The preoccupation with regulation narrowly defined distracts attention from all the other ways governments intervene in economies. Subsidies and guarantees to businesses — and government-sponsored enterprises — are as disruptive and distorting as any regulatory restriction. Yet they get scant attention. The way the pundits and politicians talk, you’d think these things were consistent with laissez faire. But of course they cannot be squared with the free-market philosophy. The market is a profit and loss system. Any government measure that socializes losses sabotages the market while creating privileges for special interests. By that test (if no other), the Bush administration has been an enemy of the free market.
Downsides to the bailout
Thus the bailout for Wall Street is merely the expected denouement of all that’s gone before. Instead of requiring that the troubled firms go through a normal market adjustment and even bankruptcy if necessary, the power elite has proposed that the government spend at least $700 billion buying their bad loans. This idea has so many flaws that a short article cannot document them all. The plan would simply reinforce the principle that government won’t let big businesses fail. But that is what helped produce the mess in the first place: the shifting of risk from big business to the general public. Moral hazard — inviting risky activities through guarantees — would be intensified.

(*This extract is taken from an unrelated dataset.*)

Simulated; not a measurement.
{"formula": "Ba8Zn2In3", "space_group": "P2/m", "property": "electric field gradients and quadrupole couplings", "method": {"name": "r²SCAN", "program": "dft", "known_error": "In our tests on 74 crystals, none a known magnet or with a U, 83 quadrupole couplings lay typically 10% from the measured ones, but small ones can be far off, and in four salts with nearly degenerate d orbitals Fe's Mössbauer splittings were mostly 1.6 to 3 times too large."}, "notes": ["The gradients are for atoms at rest. Vzz is the tensor's principal value of largest size. A coupling is the size of eQVzz/h, for the isotope's tabulated quadrupole moment Q (Stone, IAEA, INDC(NDS)-0833, 2021). A site's number counts its element's sites in the structure's order.", "Spin–orbit coupling is left out, which can move the gradients at and beside In. In our tests it moved some heavy elements' by next to nothing, and Bi's in Bi₂Se₃ by over half."], "caution": "Some of these results are doubtful; see the notes after them.", "structure": {"cell": {"a": 9.408, "b": 6.05, "c": 10.378, "beta": 114.44}, "sites": [["Ba", "2m", 0.259, 0, 0.8429], ["Ba", "2m", 0.3635, 0, 0.2828], ["Ba", "2n", 0.0609, 0.5, 0.1973], ["Ba", "2n", 0.2893, 0.5, 0.6135], ["Zn", "2m", 0.1094, 0, 0.4613], ["In", "1a", 0, 0, 0], ["In", "2n", 0.3736, 0.5, 0.0538]], "relaxed_in": "r²SCAN", "starting_structure": "a calculated one from the Alexandria database"}, "values": {"sites": {"Ba1": {"Vzz_1e21_V_per_m2": -2.26, "asymmetry": 0.52, "isotope": "137Ba", "quadrupole_coupling_size_MHz": 12.9, "highest_NQR_line_MHz": 6.73}, "Ba2": {"Vzz_1e21_V_per_m2": -3.34, "asymmetry": 0.41, "isotope": "137Ba", "quadrupole_coupling_size_MHz": 19.0, "highest_NQR_line_MHz": 9.79}, "Ba3": {"Vzz_1e21_V_per_m2": 7.29, "asymmetry": 0.67, "isotope": "137Ba", "quadrupole_coupling_size_MHz": 41.6, "highest_NQR_line_MHz": 22.3}, "Ba4": {"Vzz_1e21_V_per_m2": -6.37, "asymmetry": 0.45, "isotope": "137Ba", "quadrupole_coupling_size_MHz": 36.4, "highest_NQR_line_MHz": 18.8}, "Zn": {"Vzz_1e21_V_per_m2": -2.93, "asymmetry": 0.74, "isotope": "67Zn", "quadrupole_coupling_size_MHz": 8.64, "highest_NQR_line_MHz": 2.39}, "In1": {"Vzz_1e21_V_per_m2": 4.68, "asymmetry": 0.11, "Vzz_axis": "towards a neighbouring Ba", "isotope": "115In", "quadrupole_coupling_size_MHz": 87.4, "highest_NQR_line_MHz": 14.6}, "In2": {"Vzz_1e21_V_per_m2": -5.61, "asymmetry": 0.16, "Vzz_axis": "at 73° to its shortest bond (to In)", "isotope": "115In", "quadrupole_coupling_size_MHz": 105, "highest_NQR_line_MHz": 17.4}}}, "ground_state": {"method": "r²SCAN", "program": "dft", "energy_above_hull_meV_per_atom": 83, "magnetic_order": "antiferromagnetic"}, "notes_on_the_results": {"notes": ["The run for the nuclei lost most of the crystal's weak moments, so its values aren't those of the magnetic state.", "By Löwdin's projections, In1's p orbital along the axis of Vzz holds 0.68 electrons, and the two across it 0.73 each on average; In2's p orbital along the axis of Vzz holds 0.83 electrons, and the two across it 0.70 each on average. These counts move charge from anions to cations, so they compare only between sites with like neighbours, and to about 0.03 electron. In our tests an imbalance of under 0.2 electron followed the gradient poorly.", "At Ba1, Ba2, Ba3, Ba4 and Zn, a coarser mesh of k-points may change the gradient by up to a quarter, or by 0.04 × 10²¹ V/m² where it is small.", "The remaining notes are on the crystal's structure and ground state.", "The crystal's relaxation began in space group Cmmm with 13 atoms in the primitive cell, and didn't keep that symmetry.", "DFT often gives a metal weak moments that the real one lacks, so this one's may not be real.", "Against the structure on which the magnetic orders were first compared, the lowest one's relaxation strains the crystal by up to 2.2% and shifts atoms by up to 1.14 Å."]}, "run_times": {"this_property": ["r²SCAN single point with electric field gradients, 2 runs (26 atoms, spin-polarised): 4.2 min (60 k-points) and 7.3 min (100 k-points) on 16 vCPUs.", "r²SCAN single point, 2 runs (26 atoms, 128 k-points, spin-polarised): 4.8 to 9.8 min each on 16 vCPUs (AMD EPYC).", "Together these used 6.9 vCPU-hours."]}}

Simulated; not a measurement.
{"formula": "BaCd2As2", "space_group": "P-3m1", "property": "point defect", "of": {"defect": "Ba vacancy"}, "method": {"name": "r²SCAN+rVV10 supercell at one k-point, searched from several starting structures in PBEsol, corrected for its size, and set against HSE06's band edges", "program": "VASP 6.6.1, with our DFT code for the band edges and the permittivity, and pydefect 0.10.1 for the correction"}, "notes": ["Charges from +2 to −2 were calculated, in a supercell of 50 atoms whose images lie 11.0 Å apart. There, at one mean-value k-point, away from Γ, VASP relaxed 16 defect structures with PBEsol, and then, with r²SCAN+rVV10, the best at each charge that the defect held. A relaxation stops, often at its first step in the second functional, once it is predicted to gain under 4 meV more in the first or 8 meV in the second, and that gain is counted. One that runs out of steps may have up to 50 meV left. The size correction (after Kumagai and Oba) uses a static permittivity of 19 to 23 by axis.", "At a charge of 0 or above, the vacancy's holes can bond the anions around it in many ways. So further starting structures brought those anions together, or moved one towards the empty site. The most promising new structures, if any, were also relaxed in r²SCAN+rVV10, and count where it finds them clearly lower. A still lower one isn't ruled out."], "caution": "Some of these results are doubtful; see the notes after them.", "values": {"host_band_gap_eV": 0.98, "stable_charges": [0, -1, -2], "transition_levels": [{"charges": "0/-1", "above_valence_band_eV": 0.01, "below_conduction_band_eV": 0.97, "kind": "shallow acceptor"}, {"charges": "-1/-2", "above_valence_band_eV": 0.05, "below_conduction_band_eV": 0.93, "kind": "shallow acceptor"}], "formation_energy_with_fermi_level_at_valence_band_top_eV": {"0": 1.59, "-1": 1.6, "-2": 1.66}, "formation_energy_with_fermi_level_in_mid_gap_eV": 0.67, "growth_for_these_energies": {"favours_the_defect": "most", "chemical_potentials_from_elements_at_0_K_eV": {"Ba": -3.43}, "in_equilibrium_with": ["solid CdAs from the Materials Project"]}, "opposite_growth": {"chemical_potentials_from_elements_at_0_K_eV": {"Ba": -1.86}, "in_equilibrium_with": ["solid BaCd₁₁ from the Materials Project", "solid Ba₂CdAs₂ from the Materials Project"], "adds_to_formation_energy_eV": 1.57}}, "structure": {"cell": {"a": 4.521, "c": 7.688}, "sites": [["Ba", "1a", 0, 0, 0], ["Cd", "2d", "1/3", "2/3", 0.3708], ["As", "2d", "1/3", "2/3", 0.7367]], "relaxed_in": "r²SCAN+rVV10", "starting_structure": "a calculated one from the Materials Project"}, "ground_state": {"method": "r²SCAN+rVV10", "program": "our DFT code", "energy_above_hull_meV_per_atom": 0, "magnetic_order": "none"}, "notes_on_the_results": {"notes": ["Aligned by the mean electrostatic potential, HSE06's valence-band top lies 0.16 eV below r²SCAN+rVV10's, and its conduction-band bottom 0.15 eV above r²SCAN+rVV10's, whose gap is 0.68 eV with the supercell's settings. Unless it is said below, a deep level stays put while those edges move, so its depth changes by that edge's shift.", "The level (0/−1) is shallow: no deeper state of its hole was found by a search that began in PBEsol, and a hydrogen-like model with a calculated band mass of 0.39 free-electron masses binds it by roughly 0.013 eV. The level (−1/−2) is shallow: no deeper state of its hole was found by a search that began in PBEsol, and a hydrogen-like model with a calculated band mass of 0.39 free-electron masses binds it by roughly 0.052 eV.", "At a charge of −2, its 6 nearest As (at first 3.30 Å away) move by under 0.05 Å on average, and its 6 nearest Cd (at first 3.86 Å away) move about 0.05 Å inwards.", "With the Fermi level at the valence-band top, the formation energy is 2.60 eV at a charge of +2 and 2.99 eV at +1. By these runs those charges are never stable, and in a larger cell the defect may not keep them.", "With the Fermi level less than 0.15 eV below the conduction-band bottom its energy is below zero, so it would form until it had pushed the Fermi level back.", "The remaining notes are on the crystal's structure and ground state.", "Learned potentials relaxed some other structures of this formula and put them higher, and DFT didn't calculate them, so one may still be lower.", "At its size, the gap in r²SCAN+rVV10 is typically 20 to 40% too narrow, by our tests, and can be under half the real one."], "on_the_method": {"known_error": "This sort of defect wasn't checked systematically, but donors' levels deeper than 0.1 eV were 0.4 eV from measured ones on average, and anion vacancies' 0.6 eV; formation energies were 0.5 eV off for Schottky and Frenkel pairs, nearly all in halides, and a like calculation of neutral oxygen vacancies was 0.8 eV off."}}, "run_times": {"this_property": ["Our DFT code, r²SCAN single point, 2 runs (5 atoms): 4 s (75 k-points) and 6 s (320 k-points) on 4 vCPUs (AMD EPYC).", "Our DFT code, r²SCAN single point with band energies, 5 runs (5 atoms, 196 k-points): from 5 s (bands at 6 k-points) to 11 s (bands at 118 k-points) on 4 vCPUs (AMD EPYC), summing to 35 s.", "Our DFT code, HSE06 single point with band energies (5 atoms, 144 k-points, bands at 1 k-point): 22 s on 16 vCPUs (AMD EPYC).", "Our DFT code, r²SCAN single point with band energies (5 atoms, 196 k-points, bands at 4 k-points): 13 s on 4 vCPUs (Intel Xeon).", "Our DFT code, r²SCAN DFPT Γ-point phonons, permittivity and Born charges with their ground state (5 atoms, 320 k-points, 845-point k-mesh for the density and further k-points of its own for the field's response): 42 s on 16 vCPUs (AMD EPYC).", "pydefect, finite-size charge corrections, 14 runs: 2 to 3 s each on 4 vCPUs (AMD EPYC), summing to 33 s.", "Its runs, timed or not, include those on the perfect crystal, and any on an element, but not those behind its hull of competing phases."]}}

The bailout would be disruptive in other ways. The government will have to borrow the money, but that means less capital for real investment. Thus the plan throws good money after bad by sustaining companies that made poor — albeit, government-induced or government-required — decisions. If the Federal Reserve monetizes the debt, the public will lose purchasing power through inflation. That would make the bailout an implicit tax and every bit as destructive as an explicit tax.
One way or another, people who were prudent will be made to suffer for those who were not.
Finally, the bailout will (1) encourage firms to wait for a government solution rather than search for a private solution that may be more onerous, and (2) create uncertainty over what the politicians will do next. The economic cleansing will be slowed or may not take place at all. The day of reckoning will be put off and will be even more painful. But if the government gets out of the way, people will undertake the activities needed to put the economy on a sound footing. The scare talk about another Great Depression is just that. A recession was turned into the Great Depression because the Smoot-Hawley tariff collapsed world trade and the Fed contracted the money supply. If those bone-headed errors are avoided, there will be no repeat of the 1930s.
The corporate state, not the free market, created the current problems. We shouldn’t even think of this as a failure of the welfare state. The government’s mortgage policies were indeed pushed as a social-welfare program, but, as usual, low-income people were mere pawns in a scheme to subsidize bankers, homebuilders, the real-estate profession. The solution is not more government, but the end of all regulations and business privileges.